[Opening Reading passage section]
Music...I Mean...Condo Row


A few months ago, I got lost on the way to the office. I’ve been driving through the same tree-lined entrance to Music Row for over 15 years now, along the shaded street of hundred-year-old brick buildings filled with studios and publishing companies. But I found myself sitting at a red light at the corner of Division and 17th Avenue, completely disoriented and at a loss for which direction to turn.The row of mature oak trees and the line of brick houses were gone. In their place was a blank space…a massive hole in the ground walled off by a temporary barricade…with a shockingly bare view of the buildings a few blocks away.

One of the brick buildings that met with the wrecking ball was South Street Studio. I must have sat on the couch in the living room of that little old house dozens of times, holding the talk-back button in my hand and coaching demo singers on how to deliver the vocals on my songs. Those walls must have absorbed hours of my music while Eric Legg painstakingly EQ’ed instrument levels and tweaked mixes. I cried tears in that room listening to Pam Tillis add her voice to my “City of Dreams” flood relief song…and again when Eric played me his final mix of the 100+ tracks recorded by musicians and artists donating their time to the cause to help Music City get back on its feet again.

Today the Tennessean newspaper published a drawing of the 16-storey, twin glass peaked hotel that is going to be built in the spot where that building once stood. And you can call me old-fashioned, but as one of the working musicians that creates the music that brings tourism to Music City, I can’t help but feel sad; overlooked and underappreciated by the powers-that-be here in Nashville that would allow a development like this to happen.
[Closing Reading passage section]
**Task to carry out**
According to the text on Music Row, at which intersection did the writer sit at a red light, unsure which way to turn?
[Opening Extracted data section]
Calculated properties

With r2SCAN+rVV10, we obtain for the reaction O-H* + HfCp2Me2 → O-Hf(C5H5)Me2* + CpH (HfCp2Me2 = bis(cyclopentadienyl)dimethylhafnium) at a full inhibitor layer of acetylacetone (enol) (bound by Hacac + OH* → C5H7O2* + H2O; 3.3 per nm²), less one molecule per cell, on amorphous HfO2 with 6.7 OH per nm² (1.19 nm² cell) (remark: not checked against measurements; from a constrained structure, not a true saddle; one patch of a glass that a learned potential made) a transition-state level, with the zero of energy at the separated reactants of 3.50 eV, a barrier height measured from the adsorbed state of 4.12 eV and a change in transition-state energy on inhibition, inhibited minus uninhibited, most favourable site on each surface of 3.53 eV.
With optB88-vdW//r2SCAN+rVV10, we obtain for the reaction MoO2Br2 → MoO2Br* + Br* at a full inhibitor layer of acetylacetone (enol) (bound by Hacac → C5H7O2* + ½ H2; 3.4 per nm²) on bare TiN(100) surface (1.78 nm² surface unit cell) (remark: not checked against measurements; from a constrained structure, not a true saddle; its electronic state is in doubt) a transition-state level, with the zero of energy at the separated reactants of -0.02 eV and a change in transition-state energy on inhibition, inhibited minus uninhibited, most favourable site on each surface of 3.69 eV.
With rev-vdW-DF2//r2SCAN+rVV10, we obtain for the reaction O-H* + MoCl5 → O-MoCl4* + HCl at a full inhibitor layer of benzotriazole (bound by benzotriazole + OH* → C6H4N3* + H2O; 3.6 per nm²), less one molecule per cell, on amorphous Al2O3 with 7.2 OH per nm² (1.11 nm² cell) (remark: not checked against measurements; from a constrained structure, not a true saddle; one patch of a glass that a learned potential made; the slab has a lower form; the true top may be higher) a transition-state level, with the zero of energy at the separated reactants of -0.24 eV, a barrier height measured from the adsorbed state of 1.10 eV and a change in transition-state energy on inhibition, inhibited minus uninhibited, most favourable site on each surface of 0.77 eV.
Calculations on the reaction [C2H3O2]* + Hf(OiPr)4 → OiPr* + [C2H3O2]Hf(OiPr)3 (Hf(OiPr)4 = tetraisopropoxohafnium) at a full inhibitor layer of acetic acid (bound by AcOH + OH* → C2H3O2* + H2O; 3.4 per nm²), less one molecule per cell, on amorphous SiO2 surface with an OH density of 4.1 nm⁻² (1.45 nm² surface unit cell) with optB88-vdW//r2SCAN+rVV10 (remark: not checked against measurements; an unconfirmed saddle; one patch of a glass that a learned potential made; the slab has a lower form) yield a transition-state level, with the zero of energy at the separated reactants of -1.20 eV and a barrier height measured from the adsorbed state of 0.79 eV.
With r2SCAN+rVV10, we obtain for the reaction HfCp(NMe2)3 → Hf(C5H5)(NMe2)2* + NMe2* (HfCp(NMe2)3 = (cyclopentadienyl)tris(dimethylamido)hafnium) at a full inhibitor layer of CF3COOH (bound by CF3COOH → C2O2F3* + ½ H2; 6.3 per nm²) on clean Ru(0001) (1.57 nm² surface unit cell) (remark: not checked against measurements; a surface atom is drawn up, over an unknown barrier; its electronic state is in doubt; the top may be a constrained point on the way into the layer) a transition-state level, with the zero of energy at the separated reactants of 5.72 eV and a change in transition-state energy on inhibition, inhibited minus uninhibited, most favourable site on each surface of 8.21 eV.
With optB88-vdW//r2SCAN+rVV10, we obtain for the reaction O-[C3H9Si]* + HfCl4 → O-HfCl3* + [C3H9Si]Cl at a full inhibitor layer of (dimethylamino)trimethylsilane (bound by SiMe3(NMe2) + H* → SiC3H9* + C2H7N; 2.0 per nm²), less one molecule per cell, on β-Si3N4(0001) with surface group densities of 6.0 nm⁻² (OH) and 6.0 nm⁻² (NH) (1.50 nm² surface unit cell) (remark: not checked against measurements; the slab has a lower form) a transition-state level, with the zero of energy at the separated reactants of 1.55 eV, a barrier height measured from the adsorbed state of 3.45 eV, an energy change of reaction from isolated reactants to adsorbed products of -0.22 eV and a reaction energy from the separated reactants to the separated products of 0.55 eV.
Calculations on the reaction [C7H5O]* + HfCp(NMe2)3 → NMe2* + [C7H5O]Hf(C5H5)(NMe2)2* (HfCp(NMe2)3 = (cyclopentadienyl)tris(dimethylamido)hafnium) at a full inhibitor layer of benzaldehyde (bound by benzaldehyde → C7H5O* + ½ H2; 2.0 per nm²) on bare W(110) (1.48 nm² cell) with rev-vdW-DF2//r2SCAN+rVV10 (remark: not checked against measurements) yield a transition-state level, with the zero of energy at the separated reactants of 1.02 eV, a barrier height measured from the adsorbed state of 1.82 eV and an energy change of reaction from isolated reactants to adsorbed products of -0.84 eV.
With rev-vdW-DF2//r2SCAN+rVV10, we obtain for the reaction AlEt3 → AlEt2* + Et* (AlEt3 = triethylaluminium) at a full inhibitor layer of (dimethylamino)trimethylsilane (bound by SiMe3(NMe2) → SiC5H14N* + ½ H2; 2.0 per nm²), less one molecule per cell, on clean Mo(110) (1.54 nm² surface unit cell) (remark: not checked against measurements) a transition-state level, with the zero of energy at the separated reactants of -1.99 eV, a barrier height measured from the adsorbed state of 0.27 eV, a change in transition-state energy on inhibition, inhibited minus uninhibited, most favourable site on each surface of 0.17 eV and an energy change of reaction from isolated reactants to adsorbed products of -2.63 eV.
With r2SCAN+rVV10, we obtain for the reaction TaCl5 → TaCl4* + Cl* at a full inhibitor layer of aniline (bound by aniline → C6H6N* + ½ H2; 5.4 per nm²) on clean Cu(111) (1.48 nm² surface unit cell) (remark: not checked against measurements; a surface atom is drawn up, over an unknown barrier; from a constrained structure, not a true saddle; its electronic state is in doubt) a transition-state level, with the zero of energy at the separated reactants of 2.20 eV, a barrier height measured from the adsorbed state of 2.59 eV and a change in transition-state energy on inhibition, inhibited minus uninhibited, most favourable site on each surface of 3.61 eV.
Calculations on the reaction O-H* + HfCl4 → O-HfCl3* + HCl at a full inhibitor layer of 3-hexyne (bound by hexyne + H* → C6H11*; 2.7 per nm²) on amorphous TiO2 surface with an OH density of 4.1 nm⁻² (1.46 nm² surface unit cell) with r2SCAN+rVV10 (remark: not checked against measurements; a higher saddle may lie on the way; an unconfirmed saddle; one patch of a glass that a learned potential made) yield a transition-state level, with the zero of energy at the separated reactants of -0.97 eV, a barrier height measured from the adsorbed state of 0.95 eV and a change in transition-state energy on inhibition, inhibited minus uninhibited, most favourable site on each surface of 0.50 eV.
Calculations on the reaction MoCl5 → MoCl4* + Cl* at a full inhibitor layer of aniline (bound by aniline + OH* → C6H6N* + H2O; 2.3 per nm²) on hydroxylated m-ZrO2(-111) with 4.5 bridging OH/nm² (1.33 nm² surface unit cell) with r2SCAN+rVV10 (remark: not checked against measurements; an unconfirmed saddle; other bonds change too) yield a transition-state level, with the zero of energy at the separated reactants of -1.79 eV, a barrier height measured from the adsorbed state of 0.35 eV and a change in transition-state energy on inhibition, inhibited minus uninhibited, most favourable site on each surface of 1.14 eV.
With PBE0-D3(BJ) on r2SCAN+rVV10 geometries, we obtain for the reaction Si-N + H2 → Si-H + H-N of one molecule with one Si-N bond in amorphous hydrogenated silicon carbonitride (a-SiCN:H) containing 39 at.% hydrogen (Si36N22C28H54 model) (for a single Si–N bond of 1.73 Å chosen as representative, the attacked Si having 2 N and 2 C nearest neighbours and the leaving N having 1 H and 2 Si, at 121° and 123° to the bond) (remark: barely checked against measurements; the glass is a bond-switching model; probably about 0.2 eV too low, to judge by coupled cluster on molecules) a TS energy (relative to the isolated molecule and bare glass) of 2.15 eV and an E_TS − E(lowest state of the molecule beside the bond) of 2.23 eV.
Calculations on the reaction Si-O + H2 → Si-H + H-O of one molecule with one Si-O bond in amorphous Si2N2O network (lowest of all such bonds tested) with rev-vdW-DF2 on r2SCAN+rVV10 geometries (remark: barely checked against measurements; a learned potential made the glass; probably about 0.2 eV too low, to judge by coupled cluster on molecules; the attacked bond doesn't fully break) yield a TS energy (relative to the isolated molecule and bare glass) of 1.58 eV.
[Closing Extracted data section]
**Your response**
The corner of Division and 17th Avenue.